Description
Data-centric applications such as artificial intelligence and the Internet of Things (IoT) impose increasingly stringent demands on the performance, the security and the energy efficiency of modern computing architectures. Traditional approaches are often unable to keep pace with these requirements making necessary to explore innovative paradigms such as in-memory computing. This paradigm is particularly promising as it minimizes the data movement between memory and processing units, one of the most important bottleneck in conventional systems. Ferroelectric transistors (FeFETs) are at the forefront of this innovation, pushing the boundaries by enabling the development of intrinsically non-volatile logic gates. These gates enables tight integration of memory and logic. This concept is known as Logic in Memory (LiM) and offers a significant reduction of energy consumption while improving computational speed at the same time.

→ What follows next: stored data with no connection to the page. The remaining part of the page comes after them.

First-principles data

formula  case  method  remark  result
Br–Te pair (neutral atoms, isolated)  zero of energy at infinitely separated atoms, lowest electronic state obtained  scalar-relativistic Hartree-Fock  not checked against measurements  pair potential V(r) at r = 0.3 Å 10728.8 eV; pair potential V(r) at r = 0.35 Å 7321.0 eV; pair potential V(r) at r = 0.4 Å 5125.4 eV; pair potential V(r) at r = 0.45 Å 3617.3 eV; pair potential V(r) at r = 0.5 Å 2639.4 eV; pair potential V(r) at r = 0.6 Å 1514.8 eV
an isolated pair of neutral Ag and Sb atoms  lowest electronic state found, relative to the separate atoms  scalar-relativistic PBE0  not checked against measurements  pair potential V(r) at r = 1.4 Å 46.61 eV; pair potential V(r) at r = 1.5 Å 29.62 eV; pair potential V(r) at r = 1.6 Å 18.62 eV; pair potential V(r) at r = 1.8 Å 6.726 eV; pair potential V(r) at r = 2 Å 1.589 eV; pair potential V(r) at r = 2.2 Å -0.580 eV
an isolated pair of neutral Be and Y atoms  lowest electronic state found, relative to the separate atoms  scalar-relativistic MP2  not checked against measurements  pair potential V(r) at r = 0.35 Å 980.3 eV; pair potential V(r) at r = 0.4 Å 701.5 eV; pair potential V(r) at r = 0.45 Å 511.2 eV; pair potential V(r) at r = 0.5 Å 380.5 eV; pair potential V(r) at r = 0.6 Å 224.8 eV; pair potential V(r) at r = 0.7 Å 141.9 eV
As–Tc pair (neutral atoms, isolated)  zero of energy at infinitely separated atoms, lowest electronic state obtained  scalar-relativistic CCSD(T)  not checked against measurements; less sure, as one determinant describes the pair poorly  pair potential V(r) at r = 1.2 Å 65.54 eV
Be–Br pair (neutral atoms, isolated)  zero of energy at infinitely separated atoms, lowest electronic state obtained  scalar-relativistic PBE0  not checked against measurements  pair potential V(r) at r = 0.1 Å 9749.8 eV; pair potential V(r) at r = 0.125 Å 6755.6 eV; pair potential V(r) at r = 0.15 Å 4883.1 eV; pair potential V(r) at r = 0.2 Å 2788.9 eV; pair potential V(r) at r = 0.25 Å 1755.7 eV; pair potential V(r) at r = 0.3 Å 1194.8 eV
Mg–Ti pair (neutral atoms, isolated)  zero of energy at infinitely separated atoms, lowest electronic state obtained  scalar-relativistic PBE0  not checked against measurements  pair potential V(r) at r = 0.45 Å 814.5 eV; pair potential V(r) at r = 0.5 Å 595.5 eV; pair potential V(r) at r = 0.6 Å 343.1 eV; pair potential V(r) at r = 0.7 Å 216.7 eV; pair potential V(r) at r = 0.8 Å 146.8 eV; pair potential V(r) at r = 0.9 Å 101.5 eV
V–Hf pair (neutral atoms, isolated)  zero of energy at infinitely separated atoms, lowest electronic state obtained  scalar-relativistic Hartree-Fock  not checked against measurements  pair potential V(r) at r = 0.3 Å 9236.5 eV; pair potential V(r) at r = 0.35 Å 6144.8 eV; pair potential V(r) at r = 0.4 Å 4177.6 eV; pair potential V(r) at r = 0.45 Å 2900.2 eV; pair potential V(r) at r = 0.5 Å 2066.8 eV; pair potential V(r) at r = 0.6 Å 1121.0 eV
Co–Hg pair (neutral atoms, isolated)  zero of energy at infinitely separated atoms, lowest electronic state obtained  scalar-relativistic Hartree-Fock  not checked against measurements  pair potential V(r) at r = 0.8 Å 457.7 eV; pair potential V(r) at r = 0.9 Å 281.9 eV; pair potential V(r) at r = 1 Å 180.2 eV; pair potential V(r) at r = 1.1 Å 118.1 eV; pair potential V(r) at r = 1.2 Å 79.87 eV; pair potential V(r) at r = 1.3 Å 54.09 eV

However, the transition from concept to application is far from easy and a lot of challenges have yet to be overcome. Designing non-volatile logic gates is just the first step; these components must also be integrated into complete, functioning architectures capable of handling complex operations, such as cryptographic algorithms. The methodology we propose addresses these challenges by outlining a process for designing such operations using FeFETs, embedding them within a full-scale computing framework, and rigorously evaluating their performance and benefits. Furthermore, the development of these LiM structures raises new issues in logic synthesis, requiring the adaptation of existing synthesis tools or the creation of new ones. Addressing these challenges is crucial for the successful implementation of LiM-based systems in real-world applications.